Working regex fails when using Scala pattern matching
In a following code the same pattern matches when Java API is used, but not when using Scala pattern matching.
import java.util.regex.Pattern
object Main extends App {
val text = "/oAuth.html?state=abcde&code=hfjksdhfrufhjjfkdjfkds"
val statePatternString = """\/.*\?.*state=([^&\?]*)"""
val statePattern = statePatternString.r
val statePatternJ = Pattern.compile(statePatternString)
val sj = statePatternJ.matcher(text)
val sjMatch = if (sj.find()) sj.group(1) else ""

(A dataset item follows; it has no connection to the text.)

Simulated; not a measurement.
{"formula": "NaVO2", "space_group": "C2/m", "property": "lattice thermal conductivity", "of": {"temperature_K": 600}, "method": {"name": "the phonons' Boltzmann equation with three-phonon, four-phonon and isotope scattering but none by spins, and wave-like tunnelling between branches, on forces from r²SCAN+U", "program": "The DFT code, phono3py 4.13 and FourPhonon 1.3, with our own scripts for the force constants", "known_error": "Our test against measurement left out runs that failed such a check."}, "notes": ["The crystal is taken as perfectly ordered, and any mixing of its elements on one kind of site, as in a solid solution, would usually lower the conductivity, and greatly if their masses differ widely.", "The forces are those of the antiferromagnetic state that was calculated, at 0 K. Heat that the spins carry is left out, and so is their scattering of phonons. That scattering would lower the lattice's part, above all where the spins are disordered. In our test at 300 K, MnF₂, MnO and MnTe, and NiO and Fe₂O₃ with a U, came out at 0.7 to 1.4 times their measured conductivities, but Cr₂O₃ at 3.4 times.", "Wavevectors q are in the reciprocal axes of the conventional cell.", "The remaining notes are on the crystal's structure and ground state.", "In our tests on oxides, the gap in r²SCAN with a U missed measured ones by 0.5 eV on average, and was about as often too wide as too narrow.", "r²SCAN+U can choose the wrong magnetic order, or give one to a crystal that really has none.", "With a U, an order of the d orbitals can distort a crystal far more than it really does."], "caution": "Some of these results are doubtful; see the notes after them.", "structure": {"cell": {"a": 5.27, "b": 2.971, "c": 5.637, "beta": 108.67}, "sites": [["Na", "2a", 0, 0, 0], ["V", "2d", 0, 0.5, 0.5], ["O", "4i", 0.2288, 0, 0.7028]], "relaxed_in": "r²SCAN+U (U = 1 eV on V)", "starting_structure": "a calculated one from the Materials Project"}, "values": {"conductivity_W_per_m_K": null}, "ground_state": {"method": "r²SCAN+U", "program": "dft", "energy_above_hull_meV_per_atom": 0, "magnetic_order": "antiferromagnetic", "kind_of_order_is_decided_in_this_method": false}, "notes_on_the_results": {"notes": ["The conductivity isn't settled, since the fitted force constants miss the harmonic forces by 5.0%, where the limit is 5%. That is a failure of the fit, which in a magnet or a metal can come of the electrons changing their state as the atoms move.", "The solution itself came to 5.39 W/(m K), as a mean over directions. That and the figures below may be far off, and count as no values. The force constants were fitted to the forces in 140 randomly displaced supercells, with Born charges found by perturbation theory with PBEsol+U, on the crystal as relaxed in that, with a U of 2.4 eV on V.", "By direction, the solution came to 6.48 W/(m K) along a, 6.19 along b and 3.88 along c, and its principal values are 3.51, 6.19 and 6.48. The lowest lies 2° from the normal to a and b.", "The heat capacity is 3.72 MJ/(m³ K). In displacements as large as classical thermal motion's, the cubic forces are 24% of the harmonic ones. The strongest bonds set that figure, which says little of a loosely held atom. Over all the modes, most of which carry little heat, the phonons' widths are on average 4.7% of their frequencies. Four-phonon collisions make 10% of the scattering of those that carry the heat.", "Half of the heat is carried by phonons below 146 cm⁻¹, and nine tenths below 286, in a spectrum that reaches 644. Half is carried by free paths of over 5.6 nm, in modes that hold 3.1% of the heat capacity. Half is carried by phonons that are faster than 3.9 km/s, and half by those that live longer than 1.4 ps. These medians follow whichever modes still carry the heat, so more scattering can raise them.", "By frequency, in steps of 50 cm⁻¹ from zero, the shares of the heat are 11, 20, 21, 19, 15, 6, 1, 2 and 2%, with 4% above 450. By branch, counted from the lowest at each wavevector, the first 6 carry 26, 26, 24, 7, 6 and 2%, and the other 6 together 8%.", "These are the 8 modes with the largest shares of the heat on this mesh of 3,762 wavevectors, each with its number of equivalent wavevectors, its frequency, speed and lifetime, and their joint share: branch 3 at q = (1/11, 0, 0), ×2, 45 cm⁻¹, 7.3 km/s, 17 ps, 1.7%; branch 3 at q = (0, 0, 1/9), ×2, 50 cm⁻¹, 7.1 km/s, 14 ps, 1.6%; branch 3 at q = (0, 1/19, 0), ×2, 51 cm⁻¹, 8.6 km/s, 9.2 ps, 1.3%; branch 1 at q = (1/11, 0, −1/9), ×2, 30 cm⁻¹, 4.0 km/s, 36 ps, 1.2%; branch 3 at q = (1/11, 1/19, −1/9), ×4, 69 cm⁻¹, 7.1 km/s, 6.5 ps, 1.1%; branch 2 at q = (1/11, 0, −1/9), ×2, 34 cm⁻¹, 4.5 km/s, 27 ps, 1.1%; branch 2 at q = (0, 1/19, 1/9), ×4, 45 cm⁻¹, 4.9 km/s, 11 ps, 0.9%; branch 3 at q = (1/11, 1/19, 0), ×4, 67 cm⁻¹, 7.9 km/s, 4.0 ps, 0.8%. The modes nearest Γ also stand for the longer waves that the mesh misses, so their shares, and those of the lowest frequencies, depend on the mesh.", "It would be 11% higher without four-phonon scattering, the same with one isotope of each element, and 2% lower by relaxation times, which treat every collision as resisting the flow. Tunnelling between modes gives 9% of it, or 0.48 W/(m K), which is left out of the shares of the heat above. Our own correction for the longest sound waves, which phono3py's mesh samples poorly, gives 6% of the conductivity. In grains of 100 nm, whose walls scatter every phonon, it is 4.79 W/(m K), or 89% as much. That includes 0.48 W/(m K) of tunnelling, which was calculated again with the walls' scattering added to the modes' widths. Of the heat in those grains, tunnelling aside, half is carried below 156 cm⁻¹ and nine tenths below 301, and the lowest three branches carry 74%. With tunnelling, the conductivity within such a grain is 5.74 W/(m K) along a, 5.66 along b and 3.30 along c. Tunnelling isn't calculated again for the mean values without four-phonon scattering and with one isotope of each element, but is held at 0.48 W/(m K).", "By the fitted force constants, the lowest optical mode at Γ is 192 cm⁻¹, moving the atoms mostly along b, with 76% of its kinetic energy on Na and 21% on V; and the lowest mode of the waves that double the cell, at q = (0, 0, 1/2), is 93 cm⁻¹, moving the atoms mostly along b, with 68% of its kinetic energy on V and 32% on O. A mode can be low because its atoms are heavy, so these shares needn't show which atom is held most loosely.", "At 600 K its phonons are strongly damped. Heat then also shifts their frequencies, which is left out, and can change the value by a third or more.", "A separate calculation of its harmonic spectrum, by frozen waves, found no imaginary mode at its own wavevectors.", "The remaining notes are on the crystal's structure and ground state.", "The crystal's structure is within 0.1 Å of space group R-3m.", "The crystal's relaxation began in space group R-3m with 4 atoms in the primitive cell, and didn't keep that symmetry.", "The magnetic order is undecided, since the states that were compared may fill their orbitals differently."]}, "run_times": {"this_property": ["Drawing of randomly displaced supercells: 1 s on 4 vCPUs (Intel Xeon).", "r²SCAN+U single point, 124 runs (spin-polarised): from 11 s (24 atoms, 36 k-points) to 73 s (40 atoms, 36 k-points) on 16 vCPUs (AMD EPYC), summing to 63 min.", "r²SCAN+U single point, 20 runs (24 atoms, spin-polarised): from 36 s (18 k-points) to 65 s (24 k-points) on 4 vCPUs (AMD EPYC), summing to 15 min.", "PBEsol+U single point, 5 runs (8 atoms, spin-polarised): from 7 s (80 k-points, light settings) to 16 s (540 k-points) on 4 vCPUs (AMD EPYC), summing to 50 s.", "PBEsol+U search for the lowest filling of the orbitals, 2 runs (8 atoms, 36 k-points, spin-polarised, light settings): 3 to 15 s each on 4 vCPUs (AMD EPYC).", "PBEsol+U relaxation (8 atoms, 135 k-points, spin-polarised, 8 steps): 15 s on 4 vCPUs (AMD EPYC).", "PBEsol+U single point with band energies (8 atoms, 540 k-points, bands at 198 k-points, spin-polarised): 13 s on 16 vCPUs (AMD EPYC).", "PBEsol+U single point with band energies (8 atoms, 540 k-points, bands at 37 k-points, spin-polarised): 15 s on 4 vCPUs (AMD EPYC).", "PBEsol+U DFPT permittivity and Born charges with their ground state (8 atoms, 270 k-points, 384-point k-mesh for the field's response in a reduced basis, 864-point k-mesh for the sum of the electric susceptibility, spin-polarised): 2.4 min on 16 vCPUs (AMD EPYC).", "phono3py and FourPhonon, phonon Boltzmann transport with three-phonon scattering and randomly sampled four-phonon processes, after a fit of force constants to given forces (4 atoms, 3,762 three-phonon q-points): 8.0 min on 16 vCPUs (AMD EPYC).", "Together these used 21 vCPU-hours."]}}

println(s"Java match $sjMatch")
val ss = statePattern.unapplySeq(text)
println(s"Scala unapplySeq $ss")
val sm = statePattern.findFirstIn(text)
println(s"Scala findFirstIn $sm")
text match {
case statePattern(s) =>
println(s"Scala matching $s")
case _ =>
println("Scala not matching")
}
}
The app output is:
Java match abcde
Scala unapplySeq None
Scala findFirstIn Some(/oAuth.html?state=abcde)
Scala not matching
When using the extractor syntax val statePattern(se) = text
the error is scala.MatchError
.
What is causing the Scala regex unapplySeq to fail?
Solution 1:
When you define a Scala pattern, it is anchored by default (=requires a full string match), while your Java sj.find()
is looking for a match anywhere inside the string. Add .unanchored
for the Scala regex to also allow partial matches:
val statePattern = statePatternString.r.unanchored
^^^^^^^^^^^
See IDEONE demo
Some UnanchoredRegex
reference:
def unanchored: UnanchoredRegex
Create a new Regex with the same pattern, but no requirement that the entire String matches in extractor patterns.
Normally, matching on date behaves as though the pattern were enclosed in anchors,
^pattern$
.The unanchored Regex behaves as though those anchors were removed.
Note that this method does not actually strip any matchers from the pattern.
AN ALTERNATIVE SOLUTION would mean adding the .*
at the pattern end, but remember that a dot does not match a newline by default. If a solution should be generic, the (?s)
DOTALL modifier should be specified at the beginning of the pattern to make sure the whole string with potential newline sequences is matched.